Yes. Let me see if I can phrase that better.
I wonder if we also should mention that it is held while waiting for the trace parent to receive the exit code with "wait"?
I don't think we have to spell out the details of how it all works, unless that makes things clearer. Kernel developers can be expected to figure out how the kernel works. The critical thing is that it is an indefinite wait for userspace to take action.
But I will look.
threads are killed. The cred_guard_mutex is held over "put_user(0, tsk->clear_child_tid)" in exit_mm().
Any of those can result in deadlock, as the cred_guard_mutex is held over a possible indefinite userspace waits for userspace.

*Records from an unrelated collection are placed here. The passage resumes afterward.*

DFT results

compound & space group & case & theory & remark & WF [eV] & lab value \\
\hline
RuTeSe(010) slab & Pmn2₁ & slab thickness = 12.3 Å & PBE & - & 4.6 & - \\
ZrPI & - & Te_I center in a sheet, 25% Te substitution & r2SCAN+rVV10 & doubtful & 6.6 & - \\
CuSe & F-43m & (110) surface, 9.6 Å film & PBEsol & - & 5.7 & - \\
ordered Zr₀.₂₅Ti₀.₇₅N(010) slab & C2/m & slab thickness = 7.7 Å & PBEsol & - & 3.0 & - \\
ZrHfN(100) slab & Pmn2₁ & slab thickness = 6.6 Å & PBE & - & 3.2 & - \\
WNbO₄(100) slab & Cmmm & slab thickness = 3.5 Å & r2SCAN & - & 6.1 & - \\
CuAl₂ & - & slab model of the (101) surface, with a thickness of about 10 Å & r2SCAN & - & 4.6 & - \\
B2 CoFe(110) slab & Pm3̄m & slab thickness = 9.9 Å & vdW-DF-cx & - & 5.0 & - \\
CdI2-type vanadium ditelluride & - & nanosheet, 1 layer thick & LDA & - & 4.8 & VTe2 (P-3m1): work function = 4.7 eV (film, 1 layer, (001) face, 300 K, synchrotron photoemission) \\
WReS4 & Cm & sheet, 1 layer & LDA & - & 4.6 & - \\
MoTaN₂(100) slab & Imm2 & slab thickness = 4.3 Å & PBEsol & - & 4.0 & - \\
β-lithium aluminide(110) slab & Fd3̄m & slab thickness = 6.7 Å & PBE & - & 4.1 & - \\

## Zn-doped stepped Rh(211) (one dopant atom on the Rh site 2.2 Å below the surface)
rev-vdW-DF2 results
remark: this method missed its lab check on pure metals
energy to replace one rhodium atom with zinc using the elemental solids as reservoirs: -0.68 eV
impurity segregation energy, E(this site) − E(same site type 4.5 Å deep): -0.38 eV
BaGe6 (No. 11), Cs substitutional on Ba (Cs_Ba), sublattice concentration 1/4 by DFT-PBEsol -> density of states within about 0.4 eV of the Fermi level 0.317 states/eV per atom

{"formula": "SrPd5Pt3TlSi8", "sg": "P1", "xc": "r2SCAN", "density [g/cm³]": 8.42, "energy above competing phases [meV/atom]": 30, "cohesive energy [eV/atom]": 4.98, "states at Fermi level [per eV per atom]": 0.14}
{"formula": "AuCu4Ca5N5", "sg": "P4_2/m, #84", "xc": "r2SCAN", "shear modulus [GPa]": 51, "Young's modulus [GPa]": 132}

First-principles data

Crystal & Symmetry & Case & Theory & Remark & Result \\
\hline
Co4 Fe1 Pt1 & #25 & - & PBEsol+DMFT & - & largest persistent d-electron local moment in the paramagnet 2.074 μB; largest instantaneous d-shell magnetic moment 2.527 μB \\
Fe3 Ir4 & #139 & - & PBEsol+DMFT & - & largest persistent d-electron local moment in the paramagnet 1.374 μB; largest instantaneous d-shell magnetic moment 2.208 μB; quasiparticle mass renormalization 2.405 \\
Al2 C1 Ir1 Ni4 Ru1 & #123 & uniaxially strained by +3.6% along [110] & PBEsol+DMFT & - & largest persistent d-electron local moment in the paramagnet 0.130 μB; largest instantaneous d-shell magnetic moment 1.490 μB; quasiparticle mass renormalization 1.318 \\
C2 N2 Ti1 W3 & #156 & - & PBEsol+DMFT & - & largest persistent d-electron local moment in the paramagnet 0.177 μB; largest instantaneous d-shell magnetic moment 1.519 μB; quasiparticle mass renormalization 1.125 \\
Ag2 Fe1 Ge1 Se4 & #31 & - & PBEsol+DMFT & not the ground state & largest persistent d-electron local moment in the paramagnet 3.798 μB; largest instantaneous d-shell magnetic moment 3.855 μB \\
Ni12AlAgCu2 & P-1 & - & PBEsol+DMFT & - & largest persistent d-electron local moment in the paramagnet 0.306 μB; largest instantaneous d-shell magnetic moment 1.019 μB; quasiparticle mass renormalization 2.135 \\
Mn2CuCd & F-43m & on the lattice of Mn2CuIn & PBEsol+DMFT & - & largest persistent d-electron local moment in the paramagnet 3.441 μB; largest instantaneous d-shell magnetic moment 3.594 μB \\
Co4 In1 Ni1 Se8 & #216 & - & PBEsol+DMFT & - & largest persistent d-electron local moment in the paramagnet 0.285 μB; largest instantaneous d-shell magnetic moment 1.317 μB; quasiparticle mass renormalization 1.380 \\
Ge2 Mo1 Zr2 & #127 & (100) plane strained biaxially by +3% & PBEsol+DMFT & - & largest persistent d-electron local moment in the paramagnet 0.069 μB; largest instantaneous d-shell magnetic moment 1.743 μB; quasiparticle mass renormalization 1.061 \\
MnCr2SiSe6 & R3 & - & PBEsol+DMFT & - & largest persistent d-electron local moment in the paramagnet 4.367 μB; largest instantaneous d-shell magnetic moment 4.423 μB \\
Hf1 Nb1 S8 Sn2 & #12 & - & PBEsol+DMFT & - & largest persistent d-electron local moment in the paramagnet 0.300 μB; largest instantaneous d-shell magnetic moment 1.655 μB; quasiparticle mass renormalization 1.153 \\
Fe6 In2 Sb1 Sn1 & #187 & in the Pd6In2SnSb lattice & PBEsol+DMFT & - & largest persistent d-electron local moment in the paramagnet 2.506 μB; largest instantaneous d-shell magnetic moment 2.716 μB \\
Simulation summary

According to r2SCAN, a neutral Ru vacancy in RuNiAl3 (I4mm) (25-atom cell) has a density of states N(E) averaged over approximately E_F ± 0.4 eV of 0.346 states/eV per atom.
At the rev-vdW-DF2 level, MoReS4 (Pmma) shows a density of states N(E) averaged over approximately E_F ± 0.4 eV of 0.422 states/eV per atom.
According to PBEsol, a neutral Ir interstitial in anatase IrO2 (I41/amd) (30-atom cell) has a density of states N(E) averaged over approximately E_F ± 0.4 eV of 0.440 states/eV per atom.
According to PBE, substitutional vanadium on the Nb site (site 5 of 7) in TaNb7N8 (Pmm2, #25) (14.3% V) has a density of states N(E) averaged over approximately E_F ± 0.4 eV of 0.233 states/eV per atom.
[SevenNet-0 (machine-learned potential)] cubic Ba6SnO8 (space group Fm-3m, no. 225): volume = 21 Å³ per atom
[rev-vdW-DF2] tetragonal Mg3CdSn2Se6 (space group P4mm, no. 99): volume = 27 Å³ per atom
[hybrid DFT (HSE06)] triclinic CuZn2P2O8 (space group P-1, no. 2), (100) biaxial strain, ε = -3.6%: volume = 11 Å³ per atom
[WC] rhombohedral CrGaB2O6 (space group R-3, no. 148), uniaxial strain ∥ [0001]: +2.25%: volume = 9 Å³ per atom
[DFT (PBEsol)] monoclinic CoIrPt2Cu2 (space group C2/m, no. 12): volume = 13 Å³ per atom
[r2SCAN+D3(BJ)] rhombohedral HfZrSnSe6 (space group R-3, no. 148), R-3 atomic arrangement with 0% mixed pairs: volume = 26 Å³ per atom
[DFT (r2SCAN)] orthorhombic Ta3W3Ti2 (space group Immm, no. 71): volume = 17 Å³ per atom
[DFT (PBEsol)] K3AgH4 (space group Imm2): volume = 19 Å³ per atom
[mBEEF] MgAu2Ga (space group Fm-3m), +0.8% biaxial strain in the (001) plane: volume = 16 Å³ per atom [experiment: unstrained MgAu2Ga (P63/mmc): volume = 17.91 Å³/atom (297 K, diffraction)]
[DFT (r2SCAN)] cubic Cu6MoO8 (space group Pm-3, no. 200): volume = 11 Å³ per atom
[PET-MAD-S 1.6 (machine-learned potential)] tetragonal CuNiO2 (space group I4122, no. 98), (100) biaxial strain, ε = +1%: volume = 10 Å³ per atom
[LDA+U] rhombohedral BeZn3TeS3 (space group R3m, no. 160): volume = 19 Å³ per atom
[DFT (PBEsol)] tetragonal MnCoFe2 (space group P4/mmm, no. 123): volume = 11 Å³ per atom
[DFT (r2SCAN)] Pb2FeMoO6 (space group P4/mmm) (remark: doubtful): volume = 13 Å³ per atom
[PET-OMat-S (machine-learned potential)] orthorhombic AgFeSnSe4 (space group Imma, no. 74): volume = 23 Å³ per atom
[DFT (PBEsol)] α-AlF3 (space group R-3c): volume = 11 Å³ per atom [experiment: volume = 10.92 Å³/atom (diffraction)]
[r2SCAN+rVV10] trigonal Ga3B3N4P2 (space group P3m1, no. 156): volume = 11 Å³ per atom
[MACE-MPA-0 (machine-learned potential)] tetragonal Mg2TiCd (space group P4/mmm, no. 123): volume = 20 Å³ per atom
[BEEF-vdW] tetragonal MgCuZn2O4 (space group I-42m, no. 121), at p = 2 GPa: volume = 12 Å³ per atom
[MACE-MPA-0 (machine-learned potential)] hexagonal FeCoPt (space group P63/mmc, no. 194), at p = 1.5 GPa: volume = 13 Å³ per atom
[hybrid DFT (HSE06)] monoclinic Ta2Pt2S6TeSe (space group Cm, no. 8): volume = 22 Å³ per atom
[EAM (force field)] gamma-titanium aluminide: volume = 17 Å³ per atom
[DFT (r2SCAN)] rhombohedral Rh3Pb2S2 (space group R-3m, no. 166), (0001) biaxial strain, ε = -1.6%: volume = 19 Å³ per atom
[DFT (r2SCAN)] monoclinic TiNbO4 (space group C2/m, no. 12): volume = 13 Å³ per atom
[MS-B86bl] trigonal Ge5SnS5Se (space group P3m1, no. 156), at p = 6 GPa: volume = 19 Å³ per atom
[hybrid DFT (HSE06)] rhombohedral BiAlO3 (space group R3c, no. 161): volume = 11 Å³ per atom
[hybrid DFT (HSE06)] orthorhombic AgZn5 (space group Cmmm, no. 65), uniaxial strain ∥ [010]: -0.75%: volume = 15 Å³ per atom
[DFT-LDA] tetragonal BeMnS2 (space group I-42d, no. 122): volume = 16 Å³ per atom
[DFT (PBEsol)] rhombohedral HgRhF6 (space group R-3, no. 148): volume = 14 Å³ per atom
[MACE-MPA-0 (machine-learned potential)] YZrNO2 (space group I212121): volume = 14 Å³ per atom
[DFT (r2SCAN)] Hg5Se2Te3 (space group Immm): volume = 27 Å³ per atom
[DFT (r2SCAN)] orthorhombic TiRhPtCu (space group Pmmm, no. 47), at p = 4.5 GPa: volume = 14 Å³ per atom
rVV10 predicts that Co substituting for Cu in LaCu2Sb2Se2O4 (space group I4/mmm) (1 in 8) has a D(E) averaged from about 0.4 eV below to about 0.4 eV above EF of 0.289 states/eV per atom, a degree of spin polarisation around EF of -4.29 %, a cell spin magnetic moment of 2.768 μB and a max. atomic spin moment ms of 1.914 μB.
PBEsol predicts that orthorhombic Ni₅Cu₃Au (space group Imm2) has a crystallographic density Dx of 10.99 g cm⁻³, a mean nearest-neighbour (NN) spacing of 2.445 Å, a unit-cell parameter a of 3.568 Å, a unit-cell edge length b of 7.592 Å, a length of lattice vector c of 7.594 Å and an average distance from Cu to its 12 nearest neighbors of 2.535 Å.
r²SCAN predicts that rhombohedral MgSc₂Hf (112̄0) (space group R3̄m) (11.1 Å thin film) has a D(E) averaged from about 0.2 eV below to about 0.2 eV above EF of 1.221 states/eV per atom.
N12 predicts that a Zn_Ni center in monoclinic Hf₃Co₇Ni₂ (space group C2/m) (site fraction 1/6) has a D(E) averaged from about 0.4 eV below to about 0.4 eV above EF of 1.201 states/eV per atom, a degree of spin polarisation around EF of -28.07 %, a cell spin magnetic moment of 15.57 μB and a max. atomic spin moment ms of 0.887 μB.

Add exec_update_mutex that is only held over exec updating process
Add ?
Yes. That is what the change does: add exec_update_mutex.
I just kind of missed the "subject" in this sentence, like "This patch adds an exec_update_mutex that is ..." but english is a foreign language for me, so may be okay as is.

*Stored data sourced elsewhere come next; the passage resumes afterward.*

Task: estimate the GGA-PBEsol result for tetragonal HfNi2Si2 (I4/mmm, tetragonal) (biaxially strained by +1% in the (100) plane).
Answer: volume 13.3 Å³ per atom

Task: estimate the GGA-PBE result for rokühnite (H4FeO2Cl2).
Answer: volume 13.1 Å³ per atom
When it is measured, the volume is 12.57 Å³/atom (diffraction).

Ca5Ta4O15 in P321 | r2SCAN | crystal density 6.44 g cm⁻³ | ΔE vs. competing phases 22 meV per atom | E_coh 6.85 eV/atom
Mg3BeAl4Si4C9 in Cmcm | LDA | crystal density 3.16 g cm⁻³
ReIr4 in No. 87 | r2SCAN | crystal density 22.24 g cm⁻³ | ΔE vs. competing phases 57 meV per atom | E_coh 7.26 eV/atom | N(EF) 0.79 per eV per atom
La12BiNb3O28 in No. 6 | HSE06 | crystal density 6.44 g cm⁻³
CrPt4Ga2 in No. 62 | r2SCAN | crystal density 15.57 g cm⁻³ | ΔE vs. competing phases 46 meV per atom | E_coh 5.10 eV/atom | N(EF) 0.33 per eV per atom
Cs3TaP8 in No. 140 | vdW-DF-cx | crystal density 3.56 g cm⁻³ | ΔE vs. competing phases 191 meV per atom
SrRhGe3 in No. 65 | r2SCAN | crystal density 6.41 g cm⁻³ | ΔE vs. competing phases 88 meV per atom | E_coh 4.29 eV/atom | N(EF) 0.42 per eV per atom
V3Ni10Zn in No. 12 | r2SCAN | crystal density 8.70 g cm⁻³ | E_coh 4.63 eV/atom | N(EF) 0.54 per eV per atom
At the RPA@r2SCAN level, hexagonal LiO (space group P63/mmc) (started as P63/mmc) shows a formation enthalpy of -1.60 eV/atom. In experiments on it, the formation enthalpy is -151.7 kcal/mol for Li2O2 (298 K).
According to GGA-PBEsol, AgCd2AlSe4 (space group I-42m) has an average volume per atom of 26.1 Å3/atom.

Simulation summary

At the PET-OMat-S (machine-learned potential) level, Ge3 N8 Si3 in R3 shows a bulk modulus of 217 GPa.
Computed values

formula	symmetry	functional	formation energy per atom [eV/atom]
Ta5Ru	C2/m	PET-OMat-S (machine-learned potential)	-0.20
WRu2Zn	Fm-3m	PET-OMAD-S (machine-learned potential)	-0.09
Computed values

## amorphous indium gallium oxide with an atomic In:Ga ratio of 3:1, In atom (bonded to 6 O at 2.13 to 2.36 Å), pristine structure from quench run 2
r2SCAN with semicore states results
remark: such values missed their lab check, which had only other elements; a learned potential made the glass
¹¹⁵In nuclear quadrupole coupling constant (C_Q): 199 MHz

## amorphous In-Ga-Zn oxide (In:Ga:Zn = 2:1:1), In atom (bonded to 5 O at 2.05 to 2.29 Å), defect-free, quenched sample 6
LAK on r2SCAN geometries results
remark: such values missed their lab check, which had only other elements; a learned potential made the glass; the sign means little, as η is near 1
¹¹⁵In nuclear quadrupole coupling constant (C_Q): 227 MHz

English has a lot of options. I think this is a stylistic difference.
Instead of being an observer and describing what the change does: "This patch adds exec_update_mutex ..."
I was being there in the moment and saying/commading what is happening: "Add exec_update_mutex ..."
Using the more immdediate form ends up with more concise and clearer sentences.
Every one of my writing teachers in school emphasized that point and I see the who it works when I write things. But writing is hard and I still tend toward long rambling sentences with many qualifiers that confuse and detract from the point rather than make it clear what is happening.